Contractor certification of cost is growing in intensity. Federal and state governments have stepped up reviews of overhead cost. BQE Software is proud to have T. Wayne Owens, CPA share his insights and recommendations. Wayne is a national expert who has been at the heart of this issue for years.
The first week of November brought news that Louis Berger’s overbilling case settled for $69.3 million and two company executives pleaded guilty to conspiring to defraud the United States and face 30 -37 months in prison. Combine that with the October 27, 2010 implementation of FHWA Order 4470.1A and it is clear that A/E/C firms must become ever more diligent with overhead rate practices.
The penalty for knowingly including unallowable costs in the overhead rate include suspension, debarment and potential prosecution under the False Claims Act, which is criminal fraud. Additionally, states can enact their own civil and criminal penalties. This intensified scrutiny is a result of changes resulting from the USDOT Office of Inspector General (OIG) report on Oversight of Design and Engineering Firms’ Indirect Costs Claimed on Federal-Aid Grants. The recommendations contained in the report included the update of the AASHTO Uniform Audit and Accounting Guide and increased oversight by the Federal Highway Administration (FHWA) and state Departments of Transportation (DOT).
FHWA Order 4470.1A FHWA Policy for Contractor Certification of Costs in Accordance with Federal Acquisition Regulations (FAR) to Establish Indirect Cost Rates on Engineering and Design-related Services Contracts was issued based on the first recommendation in the OIG report. It requires DOTs “to develop contractor cost certification language, forms and implementation procedures” for contractor certification of costs. This is not new to firms who regularly contract directly with a federal agency since there is a “reps and certs” requirement on certain contracts.
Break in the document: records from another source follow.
With r2SCAN, we obtain for K2NiF6 [P63mc] a calculated bandgap of 2.54 eV.
With HSE06, we obtain for chalcopyrite CuBS$_{2}$ a calculated bandgap of 2.74 eV. In experiments on CuBS2 (I-42d), the optical gap is 3.61 eV (at an unstated temperature, by diffuse reflectance, on a powder).
With r2SCAN, we obtain for ThPt$_{15}$In$_{2}$Sn$_{2}$ [P4/mmm] a calculated bandgap of 0.00 eV.
Calculations on KGaTe$_{2}$ [C2/c] with HSE06 yield a calculated bandgap of 2.12 eV.
With HSE06, we obtain for In$_{2}$SiTe [I-42d] a calculated bandgap of 1.10 eV.
With HSE06, we obtain for Ba2SiSb2As2 [Fdd2] a calculated bandgap of 0.71 eV.
Calculations on Cu3HfTe3I [R3m] with r2SCAN+rVV10 yield a calculated bandgap of 1.40 eV.
With HSE06, we obtain for lead monotelluride [P6$_{3}$/mmc] a calculated bandgap of 0.80 eV. In experiments on PbTe (face-centred cubic), the band gap is 0.29 eV.
Calculations on AgCdAlTe$_{3}$ [C222$_{1}$] with r2SCAN yield a calculated bandgap of 1.43 eV.
Calculations on RaTiS$_{3}$ [P6$_{3}$/mmc] with r2SCAN+rVV10 yield a calculated bandgap of 0.00 eV.
Calculations on Ag$_{2}$GaAlO$_{4}$ [P-3m1] with HSE06 yield a calculated bandgap of 2.42 eV.
Calculations on 2H-molybdenum(IV) selenide with G0W0 with spin-orbit coupling yield a calculated bandgap of 1.30 eV. Measurements on it find a band gap of 1.09 eV (indirect).
With G0W0 with spin-orbit coupling, we obtain for HgGa2Te4 [P212121] a calculated bandgap of 1.23 eV.
With HSE06, we obtain for Bi$_{2}$SnS$_{4}$ [Pnma] a calculated bandgap of 1.35 eV. As measured, Bi2SnS4 (hexagonal) has a band gap of 0.54 eV.
Calculations on boron monophosphide [P6$_{3}$/mmc] with r2SCAN+rVV10 yield a calculated bandgap of 0.85 eV. Experimentally, BP (F-43m) has a band gap of 2.0 eV (300 K).
Calculations on Zr$_{3}$Co$_{3}$CuSnBi$_{2}$ [Imm2] with HSE06 yield a calculated bandgap of 0.68 eV.
With DD-r2SCANH with spin-orbit coupling, we obtain for Zn$_{2}$SnGeP$_{4}$ [I-4] a calculated bandgap of 1.84 eV.
With r2SCAN+rVV10, we obtain for KAu$_{8}$Ga$_{14}$ [I4/mmm] a calculated bandgap of 0.00 eV.
Calculations on ZrSnO$_{4}$ [P2/c] with DD-r2SCANH with spin-orbit coupling yield a calculated bandgap of 6.23 eV.
Calculations on BaCaMgWN$_{4}$ [P2$_{1}$/c] with DD-r2SCANH with spin-orbit coupling yield a calculated bandgap of 3.94 eV.
Calculations on In$_{4}$Sn$_{3}$ [R-3m] with r2SCAN yield a calculated bandgap of 0.00 eV.
With PBE0, we obtain for burnt lime a calculated bandgap of 6.05 eV. When it is measured, the band gap is 7.0 eV.
Calculations on CdZnI4 [I-4] with r2SCANh yield a calculated bandgap of 3.78 eV.
With HSE06, we obtain for Os$_{3}$Ge$_{4}$As$_{3}$ [Im-3m] a calculated bandgap of 0.88 eV.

This certification must be included with all submissions that contain an indirect cost rate. These include the annual overhead rate submission, contract proposals, and contract amendments. This order applies to prime contractors and all subcontractors. It also requires certification to be included in local contracts for projects that contain federal funds. Since FHWA has announced they will be paying close attention to Local Public Agencies and their use of federal funds, consultants should be particularly diligent when contracting with these entities. There is heightened risk since these entities typically do not understand federal contracting requirements.
The suggested wording of the certification includes “all costs included in this proposal to establish final indirect cost rates are allowable in accordance with the cost principles of the Federal Acquisition Regulations…” and “this proposal does not include any costs which are expressly unallowable under the cost principles of the FAR.”
Now, more than ever, firms need to be proactive with their accounting systems and FAR knowledge is critical. Larger firms should consider sending key people to FAR training, as compliance is not just an accounting issue. Principals in charge of government clients should attend, as well as financial staff. For smaller firms, principals and accounting staff need to read and understand the AASHTO Uniform Audit and Accounting Guide. Regardless of the firm size, it is advisable to have a consultant who has an intimate understanding of the FAR.
Accounting systems should be re-evaluated. The tools necessary to protect your firm are a compliant accounting system set up to capture unallowable costs at the time of recording. It is critical that all firms have a dedicated job cost system that is integrated with their general ledger. The supporting processes needed to accomplish compliance are detailed account classifications and accounting procedures that clearly define and segregate unallowable costs. Since labor is the major component of overhead, employee manuals should include definitions of unallowable labor and clear instructions on how to record. More importantly, any labor category that could be suspect should have clear documentation as to the purpose of the time.
State DOTs will be under similar pressures to train their staff. Since the adoption of the AASHTO Uniform Audit and Accounting Guide, many states have been forced to abandon policies in place for many years. In many cases DOT auditors depended on these policies in their evaluation of firms’ overhead rates thus creating significant differences between rates established by different states.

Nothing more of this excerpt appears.